The sound of Hazell Dean has long been associated with the sound of Hi-NRG, the dance-pop genre in which she scored hits like “Searchin’ (I Gotta Find a Man),” “Whatever I Do (Wherever I Go)” and “Who’s Leaving Who.” But thanks to Cherry Pop, fans can discover another side of Hazell Dean on The Sound of Bacharach and David. This ultra-rare promotional LP, originally issued in 1981, was commercially released for the first time on CD this week in the U.K.; it hits U.S. stores next Tuesday.
The future Hi-NRG queen came to the catalogue of Burt Bacharach and Hal David via writer-producer Paul Curtis, with whom she had worked in the band Union Express and also recorded “I Couldn’t Live Without You for a Day,” his 1976 entry in the Song for Europe competition. (Curtis holds the record as the songwriter with the most songs to make the finals of this contest in which the annual Eurovision song entry for the U.K. is selected.) Curtis’ publishing was administered by Carlin Music, who also controlled the Bacharach/David copyrights. Carlin’s Freddy Bienstock approached Curtis and Dean about recording an album of the duo’s famous songs to be used for placement in radio, television, films and commercials. As Dean recalls in her new liner notes for Cherry Pop’s reissue, “I had to sing the songs very straight, no bending notes, and no ad libs. In other words, I could not make the songs my own or put my unique vocal stamp on them. That was very hard for me.”
Despite the challenges of recording such a project, The Sound of Bacharach and David has become a prized item among Hazell Dean’s fans over the years. Her straightforward delivery well-served the familiar Bacharach and David compositions such as “What the World Needs Now is Love,” “Walk on By,” “(There’s) Always Something There to Remind Me” and “Close to You.” (The closest thing to a “deep cut” from the B&D catalogue is “To Wait for Love,” which had previously been recorded by Tony Orlando, Tom Jones, Jackie DeShannon and Herb Alpert, among others.) Producer/background vocalist Curtis surrounded her pristine and versatile voice with a variety of mostly stripped-down settings that sometimes echoed the original arrangements and other times updated them. Dean today recalls The Carpenters’ vocal style as an influence on the backing vocals which she and Curtis performed themselves, and indeed, the arrangement here of “Close to You” adopts the hallmarks of Richard Carpenter’s famous chart. Though the LP was first released in 1981, Dean notes that the album “brings back so many memories of the ’70s,” an accurate assessment of its style.
The Sound of Bacharach and David is a most welcome addition to Cherry Pop’s series of Hazell Dean reissues, following expanded editions of such albums as Always and Heart First. Dean’s sleevenote accompanies numerous rare photographs in the CD’s booklet as well as images of the original album. Andy Pearce has remastered from the original vinyl, as the master tapes for this project are long lost.
After the jump: Cherry Pop returns to the catalogue of The Weather Girls!
..............................
What to do -
According to the article on Hazell Dean's album of Bacharach and David songs, what source did Andy Pearce use for the remastering?

Source material -
..............................
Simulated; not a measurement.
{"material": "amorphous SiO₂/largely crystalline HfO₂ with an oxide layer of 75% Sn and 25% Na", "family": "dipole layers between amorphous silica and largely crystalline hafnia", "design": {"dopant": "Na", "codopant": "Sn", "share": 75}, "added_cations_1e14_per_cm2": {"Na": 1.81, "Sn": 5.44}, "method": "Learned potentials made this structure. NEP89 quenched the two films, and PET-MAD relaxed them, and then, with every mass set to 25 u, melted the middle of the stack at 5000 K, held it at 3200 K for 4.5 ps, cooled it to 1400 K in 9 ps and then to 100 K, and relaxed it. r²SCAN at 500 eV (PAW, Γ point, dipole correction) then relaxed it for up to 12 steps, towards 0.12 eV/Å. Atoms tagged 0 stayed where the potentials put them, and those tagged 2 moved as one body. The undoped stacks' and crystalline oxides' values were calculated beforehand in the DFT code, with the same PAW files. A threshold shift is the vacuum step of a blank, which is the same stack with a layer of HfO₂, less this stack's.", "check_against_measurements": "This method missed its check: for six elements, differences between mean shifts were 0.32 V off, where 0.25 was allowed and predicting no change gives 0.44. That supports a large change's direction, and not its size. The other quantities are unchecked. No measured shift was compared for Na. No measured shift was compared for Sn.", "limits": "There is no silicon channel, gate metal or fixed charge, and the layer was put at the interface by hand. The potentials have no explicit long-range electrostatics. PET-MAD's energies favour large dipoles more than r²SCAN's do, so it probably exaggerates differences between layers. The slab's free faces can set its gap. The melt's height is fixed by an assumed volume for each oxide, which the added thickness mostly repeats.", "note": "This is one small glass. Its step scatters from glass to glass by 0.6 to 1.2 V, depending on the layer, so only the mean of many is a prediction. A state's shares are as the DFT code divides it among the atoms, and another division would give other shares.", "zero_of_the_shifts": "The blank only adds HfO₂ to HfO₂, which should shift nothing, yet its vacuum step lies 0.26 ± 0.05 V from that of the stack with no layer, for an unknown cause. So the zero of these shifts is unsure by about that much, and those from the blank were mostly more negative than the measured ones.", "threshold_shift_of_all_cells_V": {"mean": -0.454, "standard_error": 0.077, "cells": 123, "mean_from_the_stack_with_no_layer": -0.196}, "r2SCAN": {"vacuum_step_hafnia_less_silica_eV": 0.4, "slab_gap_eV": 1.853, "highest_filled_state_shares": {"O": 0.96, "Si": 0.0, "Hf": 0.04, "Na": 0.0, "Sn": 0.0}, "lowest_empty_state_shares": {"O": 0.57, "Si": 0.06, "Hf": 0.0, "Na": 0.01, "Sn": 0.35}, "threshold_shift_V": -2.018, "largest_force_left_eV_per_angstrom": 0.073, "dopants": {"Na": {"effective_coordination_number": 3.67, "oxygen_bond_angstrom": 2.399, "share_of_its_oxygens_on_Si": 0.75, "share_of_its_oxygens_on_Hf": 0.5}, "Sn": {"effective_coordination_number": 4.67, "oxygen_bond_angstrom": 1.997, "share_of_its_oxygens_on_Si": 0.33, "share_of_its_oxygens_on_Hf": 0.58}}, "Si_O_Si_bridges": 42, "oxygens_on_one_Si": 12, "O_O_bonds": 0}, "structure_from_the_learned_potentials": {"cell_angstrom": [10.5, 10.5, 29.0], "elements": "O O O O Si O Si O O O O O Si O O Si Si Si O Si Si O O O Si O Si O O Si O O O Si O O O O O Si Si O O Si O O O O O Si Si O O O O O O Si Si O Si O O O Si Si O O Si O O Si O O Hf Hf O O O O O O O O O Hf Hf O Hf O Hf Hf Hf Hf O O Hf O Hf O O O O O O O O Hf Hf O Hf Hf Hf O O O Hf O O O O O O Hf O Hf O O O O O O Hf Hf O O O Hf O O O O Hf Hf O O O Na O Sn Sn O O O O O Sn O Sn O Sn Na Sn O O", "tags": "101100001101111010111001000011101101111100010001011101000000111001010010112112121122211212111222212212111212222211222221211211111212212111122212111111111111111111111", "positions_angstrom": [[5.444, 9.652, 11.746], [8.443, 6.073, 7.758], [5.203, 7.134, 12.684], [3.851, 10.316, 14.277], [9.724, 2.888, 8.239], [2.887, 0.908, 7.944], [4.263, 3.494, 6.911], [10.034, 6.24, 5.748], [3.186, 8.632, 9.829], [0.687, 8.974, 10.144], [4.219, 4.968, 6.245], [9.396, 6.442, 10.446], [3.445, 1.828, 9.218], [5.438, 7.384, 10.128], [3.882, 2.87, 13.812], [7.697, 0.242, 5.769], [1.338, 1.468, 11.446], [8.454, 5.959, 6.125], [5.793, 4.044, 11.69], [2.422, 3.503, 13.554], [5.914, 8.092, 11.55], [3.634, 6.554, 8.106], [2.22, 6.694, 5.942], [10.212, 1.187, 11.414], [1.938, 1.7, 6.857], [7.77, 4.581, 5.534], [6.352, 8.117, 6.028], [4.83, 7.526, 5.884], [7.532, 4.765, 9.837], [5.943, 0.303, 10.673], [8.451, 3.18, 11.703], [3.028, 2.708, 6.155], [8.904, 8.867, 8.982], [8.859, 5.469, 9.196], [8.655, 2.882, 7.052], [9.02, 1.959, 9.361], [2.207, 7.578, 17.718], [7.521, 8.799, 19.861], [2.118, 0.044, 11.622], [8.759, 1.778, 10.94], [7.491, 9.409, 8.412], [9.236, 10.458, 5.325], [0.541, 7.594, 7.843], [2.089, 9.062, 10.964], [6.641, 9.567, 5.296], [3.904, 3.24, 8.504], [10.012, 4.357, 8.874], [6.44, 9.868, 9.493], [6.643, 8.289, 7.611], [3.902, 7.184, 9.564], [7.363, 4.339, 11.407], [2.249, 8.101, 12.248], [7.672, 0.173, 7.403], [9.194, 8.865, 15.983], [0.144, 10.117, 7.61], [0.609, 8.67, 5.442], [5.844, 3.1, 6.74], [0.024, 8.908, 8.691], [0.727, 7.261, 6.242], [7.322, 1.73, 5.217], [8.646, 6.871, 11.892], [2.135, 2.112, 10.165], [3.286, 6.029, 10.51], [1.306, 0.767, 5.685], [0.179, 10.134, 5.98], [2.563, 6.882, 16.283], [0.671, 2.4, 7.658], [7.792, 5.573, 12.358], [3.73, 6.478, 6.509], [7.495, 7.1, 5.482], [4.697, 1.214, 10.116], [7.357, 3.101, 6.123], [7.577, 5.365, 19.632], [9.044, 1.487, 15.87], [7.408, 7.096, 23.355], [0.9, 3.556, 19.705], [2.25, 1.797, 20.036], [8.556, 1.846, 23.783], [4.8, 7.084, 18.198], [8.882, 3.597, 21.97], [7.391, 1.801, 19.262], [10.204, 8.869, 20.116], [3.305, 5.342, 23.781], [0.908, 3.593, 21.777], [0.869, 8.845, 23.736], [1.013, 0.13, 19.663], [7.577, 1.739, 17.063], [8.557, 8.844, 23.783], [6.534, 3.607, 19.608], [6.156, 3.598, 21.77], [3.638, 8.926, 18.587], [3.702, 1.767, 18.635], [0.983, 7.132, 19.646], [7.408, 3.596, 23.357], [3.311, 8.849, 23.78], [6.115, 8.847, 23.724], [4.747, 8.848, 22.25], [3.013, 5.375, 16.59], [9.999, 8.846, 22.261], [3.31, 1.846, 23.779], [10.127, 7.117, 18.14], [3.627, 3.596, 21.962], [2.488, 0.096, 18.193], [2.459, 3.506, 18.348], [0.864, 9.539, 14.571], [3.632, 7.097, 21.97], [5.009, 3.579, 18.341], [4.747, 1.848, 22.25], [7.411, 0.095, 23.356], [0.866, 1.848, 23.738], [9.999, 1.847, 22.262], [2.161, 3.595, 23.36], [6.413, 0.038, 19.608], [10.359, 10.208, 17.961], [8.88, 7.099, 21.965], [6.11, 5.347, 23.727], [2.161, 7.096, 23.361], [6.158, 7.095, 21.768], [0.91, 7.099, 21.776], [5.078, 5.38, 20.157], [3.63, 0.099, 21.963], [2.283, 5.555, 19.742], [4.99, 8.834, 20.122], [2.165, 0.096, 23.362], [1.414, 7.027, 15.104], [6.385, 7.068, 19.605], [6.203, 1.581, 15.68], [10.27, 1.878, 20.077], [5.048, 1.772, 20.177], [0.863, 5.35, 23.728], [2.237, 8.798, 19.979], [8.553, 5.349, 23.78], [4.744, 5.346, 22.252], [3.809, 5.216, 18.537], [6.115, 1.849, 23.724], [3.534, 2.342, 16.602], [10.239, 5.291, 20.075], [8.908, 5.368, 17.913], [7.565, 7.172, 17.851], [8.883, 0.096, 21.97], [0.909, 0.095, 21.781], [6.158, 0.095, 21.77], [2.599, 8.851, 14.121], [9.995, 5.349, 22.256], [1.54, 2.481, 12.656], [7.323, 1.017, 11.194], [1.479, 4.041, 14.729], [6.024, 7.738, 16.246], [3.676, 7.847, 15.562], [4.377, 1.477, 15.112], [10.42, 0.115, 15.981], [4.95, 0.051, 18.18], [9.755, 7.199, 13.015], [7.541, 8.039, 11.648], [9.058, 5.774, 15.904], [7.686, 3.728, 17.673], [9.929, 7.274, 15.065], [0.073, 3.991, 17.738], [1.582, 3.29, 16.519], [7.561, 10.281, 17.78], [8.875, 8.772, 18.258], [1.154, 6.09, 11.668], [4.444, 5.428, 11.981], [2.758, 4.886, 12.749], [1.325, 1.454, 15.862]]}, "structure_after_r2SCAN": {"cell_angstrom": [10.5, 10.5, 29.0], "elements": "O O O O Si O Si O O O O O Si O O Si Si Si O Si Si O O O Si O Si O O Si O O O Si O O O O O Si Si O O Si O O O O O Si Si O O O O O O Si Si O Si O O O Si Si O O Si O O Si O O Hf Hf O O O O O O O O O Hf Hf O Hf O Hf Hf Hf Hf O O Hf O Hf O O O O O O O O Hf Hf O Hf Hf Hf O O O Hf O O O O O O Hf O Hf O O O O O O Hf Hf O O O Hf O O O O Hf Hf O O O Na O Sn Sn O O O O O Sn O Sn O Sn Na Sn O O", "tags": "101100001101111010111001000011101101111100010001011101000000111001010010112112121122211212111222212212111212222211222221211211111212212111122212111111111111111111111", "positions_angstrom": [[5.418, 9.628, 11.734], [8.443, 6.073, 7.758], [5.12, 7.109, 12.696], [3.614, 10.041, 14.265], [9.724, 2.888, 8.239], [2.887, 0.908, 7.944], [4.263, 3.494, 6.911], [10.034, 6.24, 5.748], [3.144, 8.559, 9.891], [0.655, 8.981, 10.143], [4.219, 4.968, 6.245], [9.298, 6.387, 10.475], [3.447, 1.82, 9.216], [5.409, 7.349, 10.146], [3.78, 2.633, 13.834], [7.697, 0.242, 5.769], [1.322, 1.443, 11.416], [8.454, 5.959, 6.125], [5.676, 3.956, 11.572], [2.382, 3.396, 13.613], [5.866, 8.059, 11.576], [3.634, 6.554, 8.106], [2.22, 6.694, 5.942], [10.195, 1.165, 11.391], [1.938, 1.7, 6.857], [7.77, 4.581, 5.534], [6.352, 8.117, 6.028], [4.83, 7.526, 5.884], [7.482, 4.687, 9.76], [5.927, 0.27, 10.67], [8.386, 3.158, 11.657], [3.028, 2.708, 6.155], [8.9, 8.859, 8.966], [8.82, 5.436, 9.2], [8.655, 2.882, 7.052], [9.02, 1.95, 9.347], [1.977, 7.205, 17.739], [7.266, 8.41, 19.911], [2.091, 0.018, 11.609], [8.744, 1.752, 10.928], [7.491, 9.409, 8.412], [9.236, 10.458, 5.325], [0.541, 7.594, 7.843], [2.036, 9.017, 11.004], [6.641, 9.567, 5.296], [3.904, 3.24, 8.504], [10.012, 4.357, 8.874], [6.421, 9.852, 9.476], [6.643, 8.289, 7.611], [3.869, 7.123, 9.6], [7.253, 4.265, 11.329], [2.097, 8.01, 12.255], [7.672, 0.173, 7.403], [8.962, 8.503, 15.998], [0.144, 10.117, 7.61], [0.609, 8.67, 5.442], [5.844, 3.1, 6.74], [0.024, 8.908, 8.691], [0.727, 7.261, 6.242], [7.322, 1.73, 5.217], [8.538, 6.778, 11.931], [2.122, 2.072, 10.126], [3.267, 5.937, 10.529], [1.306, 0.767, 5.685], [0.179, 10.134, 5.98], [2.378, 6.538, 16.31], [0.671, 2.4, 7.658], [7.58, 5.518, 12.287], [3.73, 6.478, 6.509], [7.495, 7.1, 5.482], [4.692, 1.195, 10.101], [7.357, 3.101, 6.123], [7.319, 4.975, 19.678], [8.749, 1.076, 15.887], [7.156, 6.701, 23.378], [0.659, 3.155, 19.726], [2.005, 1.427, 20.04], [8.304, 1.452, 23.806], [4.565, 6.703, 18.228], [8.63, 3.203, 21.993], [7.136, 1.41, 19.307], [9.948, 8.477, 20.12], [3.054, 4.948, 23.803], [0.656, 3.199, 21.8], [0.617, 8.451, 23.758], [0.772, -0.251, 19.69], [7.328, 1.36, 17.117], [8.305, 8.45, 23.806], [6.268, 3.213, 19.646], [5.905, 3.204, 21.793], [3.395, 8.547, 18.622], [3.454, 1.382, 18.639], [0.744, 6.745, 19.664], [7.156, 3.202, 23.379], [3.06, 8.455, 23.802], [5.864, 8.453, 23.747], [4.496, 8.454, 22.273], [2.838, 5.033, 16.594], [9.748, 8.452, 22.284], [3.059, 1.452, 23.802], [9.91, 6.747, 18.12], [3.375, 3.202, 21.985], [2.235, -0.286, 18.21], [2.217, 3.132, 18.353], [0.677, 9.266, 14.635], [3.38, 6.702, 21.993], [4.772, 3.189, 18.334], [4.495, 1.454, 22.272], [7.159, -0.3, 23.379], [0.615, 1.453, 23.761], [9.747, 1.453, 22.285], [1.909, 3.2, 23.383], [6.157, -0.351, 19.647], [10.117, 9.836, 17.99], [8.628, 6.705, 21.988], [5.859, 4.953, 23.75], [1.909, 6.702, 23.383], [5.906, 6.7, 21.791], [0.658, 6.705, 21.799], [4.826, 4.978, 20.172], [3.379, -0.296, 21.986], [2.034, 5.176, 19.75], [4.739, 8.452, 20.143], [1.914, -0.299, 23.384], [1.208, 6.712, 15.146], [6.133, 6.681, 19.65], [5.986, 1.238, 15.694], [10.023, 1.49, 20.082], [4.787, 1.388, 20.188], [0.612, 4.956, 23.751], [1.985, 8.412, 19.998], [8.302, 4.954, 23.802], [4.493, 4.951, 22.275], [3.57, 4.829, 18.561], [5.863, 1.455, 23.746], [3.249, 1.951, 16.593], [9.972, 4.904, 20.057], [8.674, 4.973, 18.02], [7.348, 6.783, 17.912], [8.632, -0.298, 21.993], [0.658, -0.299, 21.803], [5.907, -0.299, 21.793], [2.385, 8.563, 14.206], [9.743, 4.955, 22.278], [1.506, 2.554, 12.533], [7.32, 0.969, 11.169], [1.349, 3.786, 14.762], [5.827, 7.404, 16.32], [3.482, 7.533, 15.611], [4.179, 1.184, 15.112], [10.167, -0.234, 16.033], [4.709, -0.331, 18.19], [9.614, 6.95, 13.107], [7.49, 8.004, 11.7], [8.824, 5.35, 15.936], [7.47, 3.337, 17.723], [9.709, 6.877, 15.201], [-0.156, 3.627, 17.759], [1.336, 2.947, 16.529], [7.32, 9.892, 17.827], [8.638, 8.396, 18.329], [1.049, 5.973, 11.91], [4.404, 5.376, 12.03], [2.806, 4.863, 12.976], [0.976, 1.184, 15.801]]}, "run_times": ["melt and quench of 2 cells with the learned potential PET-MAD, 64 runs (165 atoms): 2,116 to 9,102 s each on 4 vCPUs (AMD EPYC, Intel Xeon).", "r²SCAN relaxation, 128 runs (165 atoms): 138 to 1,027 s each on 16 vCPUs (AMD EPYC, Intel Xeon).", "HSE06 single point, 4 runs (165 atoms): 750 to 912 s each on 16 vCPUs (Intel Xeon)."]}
..............................
Answer to this problem -
The original vinyl.